Skepticism and distrust

Why don't companies succeed in winning over the hearts and minds of new employees? Why is there so much skepticism and distrust? This is almost always the case even when the new company offers richer benefits and wider opportunities. Of course it takes time to build trust, and this is to be expected. So often the conclusion is to ignore the distrust and give it some time. Working with the new company's management will win them over in time. This is the approach that most companies take, yet the high failure rates continue.

When companies are acquired, employees are thrown into "careers without consent." That is, the shareholders decided to sell and suddenly an announcement is made that informs employees that they are now working for another corporate entity. Of course they are skeptical. In the beginning they are often downright scared. But even after it has been determined that their jobs are safe, the survivors are wondering why they are working for this new company.

It's useful to consider why each of us takes a job in the first place. While salary and benefits are a factor, they are seldom the motivating reason for a job choice. The decision to put our careers on the line with a new company is more often related to job function and importance, our sense of accomplishment, recognition, and the feeling of being part of a winning team. In Maslow's hierarchy, our decision is based on much higher levels of need than the security needs of just any job with salary and benefits.

Acquirers convince themselves that the vast majority of the jobs in an acquired company have not changed much and therefore these issues shouldn't get in the way. They often underestimate the effects of: a shift in decision making; a change in leadership; a shift in strategy; and the effects of "conquering practices" on new employees. They ask: How important is my job to my new boss who is remotely located and has many more people working for him? How important is my opinion to the new company when it has yet to be requested? I have changed jobs without my consent, changed benefits without my input, and probably the strategy has shifted without really involving me. Many new practices are thrust upon me, running the gamut from new travel policies to new performance systems, to new IT systems. All, by the way, without my input. Feeling lost, ignored and confused, many employees decide to leave and go where they are wanted, listened to, and appreciated.

Beat the odds

What can an acquirer do to beat the odds? The answer is simple to say and complex to do. Simply said, it is important to engage new employees in the basic context of their jobs. What are the shifts in the strategy? How will it affect my goals and my day-to-day activities? How important am I to achieving the strategic goals? This cannot be achieved by a series of corporate pronouncements about the strategy and statements of "how important all of you in this room" are to us. It comes through real engagement, two-way dialogue, and willingness to compromise.

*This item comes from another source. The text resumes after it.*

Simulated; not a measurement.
{"material": "amorphous Al₅₇Si₂₅Mg₁₈ oxide", "family": "silicate glasses and oxynitrides", "design": {"base": "Al", "second": "Si", "second_percent": 25, "third": "Mg", "third_percent": 18, "fourth": null, "fourth_percent": 0, "nitrogen": 0}, "nominal_atomic_percent": {"Al": 22.49, "Mg": 7.1, "O": 60.55, "Si": 9.86}, "method": "One cell of this glass, which learned potentials quenched from the melt and DFT then relaxed. One cell's values scatter about the glass's. Springs kept the hot anions from pairing. So fast a quench leaves more disorder than a real glass has, and the composition may really crystallise or unmix. VASP then calculated the cells in r²SCAN+rVV10 at one k-point, without spin. A learned potential proposes how the ions follow a strain or a field, and directions in which it slides are pinned. That can leave one cell's modulus a fifth too high. The moduli are Voigt's averages, an upper bound. Neighbours are counted within 1.32 times the cation's usual distance to its three nearest anions, and their means are over the cations. The mean bond length averages each kind of bond's median. The formation energy is from the elements' crystals and molecules, with no correction. The electrons' responses are plain r²SCAN's. The spectrum is of independent electrons on a finer mesh, with the empty bands raised by HSE06's shift. Tauc's line is fitted where α is 30,000 to 200,000 per cm, and no gap is given where it ends well below the cells' lowest transitions. The index is at 633 nm, from ε∞ in a finite field, with that spectrum's dispersion.", "check_against_measurements": {"summary": "Against measurements on dense films and bulk glasses of oxides and oxynitrides, this method's mean error, and its root-mean-square error in a change, were: density 1% low and 5% (45 cases); Young's modulus 18% low and 21% (29 cases); index 1% high and 3% (34 cases); dielectric constant κ 3% low and 37% (76 cases); Tauc gap 13% low and 23% (31 cases, and 1 with no value). Over amorphous materials of all sorts, they were 1% high and 2% for 50 bond lengths, and 1% high and 13% for 53 coordination numbers. No formation energy or thermal conductivity was compared.", "properties": {"density": {"bar": "met", "least_change_taken_as_resolved": "12%"}, "Young's modulus": {"bar": "missed, with an error in a change of 21% (23% among films), against a bar of 11% and 64% for predicting no change", "least_change_taken_as_resolved": "26%"}, "refractive index": {"bar": "missed, with an error in a change of 4.1% among films, against a bar of 3.5% and 19% for predicting no change", "least_change_taken_as_resolved": "7%"}, "dielectric constant κ": {"bar": "missed, with an error in a change of 37% (45% among films), against a bar of 15% and 90% for predicting no change", "least_change_taken_as_resolved": "45%"}, "Tauc gap": {"bar": "missed, with an error in a change of 23%, against a bar of 9% and 39% for predicting no change", "least_change_taken_as_resolved": "26%"}, "mean bond length": {"bar": "missed, with an error in a change of 2.7% among films, against a bar of 2% and 22% for predicting no change", "least_change_taken_as_resolved": "4%"}, "mean coordination number": {"bar": "missed, with an error in a change of 13% (15% among films), against a bar of 10% and 69% for predicting no change", "least_change_taken_as_resolved": "17%"}}}, "atoms_in_the_cell": {"Al": 22, "Mg": 7, "O": 60, "Si": 10}, "density_g_per_cm3": 2.943, "youngs_modulus_gpa": 128.788, "mean_coordination": 4.641, "mean_bond_length_angstrom": 1.834, "formation_energy_ev_per_atom": -3.104, "static_dielectric_constant": 7.649, "refractive_index": 1.623, "tauc_gap_ev": 5.712, "bulk_modulus_gpa": 101.836, "shear_modulus_gpa": 49.948, "electronic_dielectric_constant": 2.599, "hse06_gap_between_levels_at_gamma_ev": 5.55, "failures": [], "structure_from_the_learned_potential": {"cubic_cell_side_angstrom": 10.432, "positions_angstrom": {"Al": [[10.398, 0.729, 7.389], [9.421, 5.397, 7.544], [8.583, 2.594, 2.422], [3.595, 1.563, 0.939], [2.895, 10.419, 6.728], [7.849, 4.166, 5.425], [6.256, 3.435, 0.555], [1.546, 3.15, 2.932], [9.424, 2.861, 9.642], [0.785, 3.901, 6.036], [6.574, 0.677, 2.412], [7.526, 5.298, 2.947], [4.538, 9.405, 2.314], [6.354, 6.504, 5.951], [6.911, 4.271, 8.55], [0.503, 1.115, 4.452], [7.006, 8.405, 1.166], [2.098, 6.065, 1.279], [3.482, 7.754, 8.215], [0.379, 0.981, 1.429], [0.105, 6.542, 4.694], [4.311, 4.211, 2.113]], "Mg": [[3.183, 4.859, 4.84], [5.491, 6.318, 0.974], [2.665, 8.816, 4.975], [8.183, 6.169, 10.207], [7.863, 0.778, 10.054], [0.587, 7.521, 9.957], [5.92, 1.652, 7.806]], "O": [[2.005, 1.9, 1.68], [4.25, 10.187, 5.461], [9.564, 7.003, 8.544], [7.142, 5.698, 4.639], [9.567, 7.005, 6.106], [0.492, 3.568, 10.106], [8.761, 4.321, 1.534], [9.299, 1.781, 0.711], [6.668, 10.371, 8.693], [2.723, 3.447, 8.963], [2.3, 8.441, 9.407], [0.731, 10.173, 0.152], [7.33, 5.36, 7.091], [3.726, 5.799, 1.667], [0.561, 10.126, 2.793], [9.482, 4.296, 6.105], [0.771, 4.905, 7.78], [8.715, 4.418, 8.929], [1.124, 2.38, 7.118], [9.519, 6.024, 3.325], [7.464, 10.058, 1.286], [9.876, 6.435, 0.682], [5.229, 8.26, 1.241], [1.626, 0.137, 5.436], [5.897, 9.687, 3.494], [6.97, 2.23, 1.624], [4.467, 3.096, 0.75], [1.628, 0.214, 8.118], [10.301, 2.06, 2.905], [7.258, 2.533, 6.079], [7.351, 6.777, 1.788], [9.322, 1.502, 8.543], [2.861, 8.596, 6.843], [4.761, 5.579, 5.878], [6.913, 2.622, 9.445], [1.048, 4.806, 2.123], [8.103, 3.699, 3.748], [1.449, 7.695, 1.511], [3.24, 3.709, 3.324], [3.0, 9.078, 3.037], [3.282, 0.421, 10.117], [7.35, 8.03, 9.888], [4.774, 0.668, 1.898], [1.349, 5.393, 5.128], [6.423, 5.089, 10.081], [1.8, 5.824, 10.021], [5.714, 8.021, 5.44], [7.813, 1.154, 3.668], [3.105, 3.855, 6.55], [9.513, 1.057, 5.632], [6.0, 4.608, 2.152], [1.232, 2.795, 4.662], [3.784, 1.444, 7.404], [7.512, 8.121, 7.336], [3.647, 6.001, 8.182], [9.838, 9.452, 7.402], [5.327, 3.807, 7.834], [1.077, 7.91, 4.116], [6.894, 0.032, 5.821], [5.127, 8.213, 8.466]], "Si": [[1.412, 8.734, 2.741], [2.001, 10.051, 9.598], [5.695, 9.573, 5.127], [7.888, 1.229, 5.291], [9.932, 5.395, 1.88], [1.444, 4.468, 9.215], [4.262, 4.866, 7.264], [2.676, 2.603, 7.583], [6.605, 8.76, 8.602], [9.16, 8.049, 7.31]]}}, "structure_relaxed_by_dft": {"cubic_cell_side_angstrom": 10.418, "positions_angstrom": {"Al": [[10.383, 0.735, 7.379], [9.412, 5.389, 7.532], [8.573, 2.588, 2.421], [3.594, 1.573, 0.932], [2.892, 10.401, 6.704], [7.838, 4.163, 5.42], [6.254, 3.441, 0.558], [1.544, 3.148, 2.929], [9.397, 2.858, 9.635], [0.79, 3.894, 6.031], [6.57, 0.683, 2.405], [7.519, 5.293, 2.944], [4.53, 9.405, 2.304], [6.341, 6.487, 5.943], [6.903, 4.261, 8.536], [0.51, 1.11, 4.443], [7.004, 8.397, 1.173], [2.098, 6.067, 1.282], [3.469, 7.731, 8.209], [0.375, 0.993, 1.423], [0.103, 6.535, 4.689], [4.312, 4.211, 2.113]], "Mg": [[3.178, 4.858, 4.831], [5.484, 6.318, 0.963], [2.666, 8.785, 4.968], [8.175, 6.171, 10.182], [7.869, 0.762, 10.023], [0.584, 7.506, 9.938], [5.904, 1.657, 7.803]], "O": [[2.003, 1.906, 1.666], [4.245, 10.168, 5.448], [9.543, 6.988, 8.535], [7.134, 5.693, 4.631], [9.553, 6.993, 6.099], [0.48, 3.564, 10.099], [8.742, 4.315, 1.53], [9.28, 1.779, 0.714], [6.646, 10.361, 8.681], [2.713, 3.427, 8.962], [2.294, 8.428, 9.399], [0.723, 10.173, 0.151], [7.318, 5.353, 7.084], [3.727, 5.8, 1.669], [0.553, 10.127, 2.791], [9.471, 4.29, 6.095], [0.774, 4.895, 7.767], [8.703, 4.409, 8.912], [1.107, 2.368, 7.109], [9.508, 6.016, 3.32], [7.464, 10.051, 1.279], [9.864, 6.426, 0.672], [5.226, 8.253, 1.239], [1.629, 0.132, 5.417], [5.897, 9.672, 3.481], [6.958, 2.239, 1.634], [4.464, 3.103, 0.744], [1.628, 0.215, 8.104], [10.293, 2.072, 2.896], [7.25, 2.529, 6.069], [7.348, 6.77, 1.787], [9.306, 1.495, 8.54], [2.857, 8.58, 6.839], [4.755, 5.557, 5.873], [6.912, 2.619, 9.44], [1.051, 4.801, 2.12], [8.095, 3.692, 3.746], [1.442, 7.693, 1.508], [3.239, 3.7, 3.322], [2.995, 9.066, 3.03], [3.287, 0.413, 10.109], [7.341, 8.027, 9.877], [4.769, 0.682, 1.9], [1.349, 5.392, 5.128], [6.417, 5.091, 10.06], [1.8, 5.817, 10.012], [5.701, 8.0, 5.431], [7.813, 1.147, 3.658], [3.089, 3.838, 6.545], [9.507, 1.053, 5.628], [5.999, 4.612, 2.146], [1.233, 2.793, 4.659], [3.779, 1.43, 7.398], [7.496, 8.11, 7.328], [3.635, 5.981, 8.175], [9.828, 9.443, 7.4], [5.321, 3.782, 7.825], [1.064, 7.907, 4.112], [6.894, 0.021, 5.809], [5.111, 8.192, 8.459]], "Si": [[1.401, 8.732, 2.739], [1.997, 10.04, 9.586], [5.691, 9.554, 5.114], [7.885, 1.222, 5.285], [9.92, 5.387, 1.872], [1.44, 4.461, 9.207], [4.251, 4.842, 7.259], [2.661, 2.582, 7.58], [6.588, 8.747, 8.591], [9.147, 8.041, 7.302]]}}, "run_times": ["melt and quench on the learned potential PET-MAD-S 1.6, 6 runs (96 to 99 atoms): 3,153 to 9,268 s each on 4 vCPUs (AMD EPYC, Intel Xeon).", "r²SCAN+rVV10 relaxation in VASP, 6 runs (96 to 99 atoms): 163 to 496 s each on 16 vCPUs (AMD EPYC, Intel Xeon).", "r²SCAN response to a field in VASP, 4 runs (96 to 99 atoms): 408 to 1,004 s each on 16 vCPUs (AMD EPYC, Intel Xeon).", "r²SCAN+rVV10 force constants in VASP, 4 runs (96 to 99 atoms): 326 to 506 s each on 16 vCPUs (AMD EPYC, Intel Xeon).", "r²SCAN+rVV10 elastic constants in VASP, 6 runs (96 to 99 atoms): 472 to 888 s each on 16 vCPUs (AMD EPYC, Intel Xeon).", "HSE06 levels in VASP, 4 runs (96 to 99 atoms): 90 to 156 s each on 16 vCPUs (AMD EPYC, Intel Xeon).", "r²SCAN optical spectrum in VASP, 4 runs (96 to 99 atoms): 254 to 369 s each on 16 vCPUs (AMD EPYC, Intel Xeon)."]}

Not surprisingly, it takes an extraordinary effort to accomplish this with a large group of new employees in time to beat the exodus to competitive companies. Once the turnover begins, it creates a momentum of its own. Employees who have left know well the strengths and weaknesses of the current environment. They know who is committed and who is still undecided. Seeing good people leave adds to the uncertainty of continued survival of the organization.

The clock is ticking. You have a limited time to win over the hearts and minds of new employees and you will only do it with an extraordinary effort at immersing them in the implications of the strategic intent of the acquisition, engaging them, and renewing their importance to the organization and the new management team. Treating them as new hires is a recipe for failure. Treating them as an important new asset from whom you can learn and improve will get you closer to success, and engaging them quickly in meaningful dialogue will give you the best chance of success.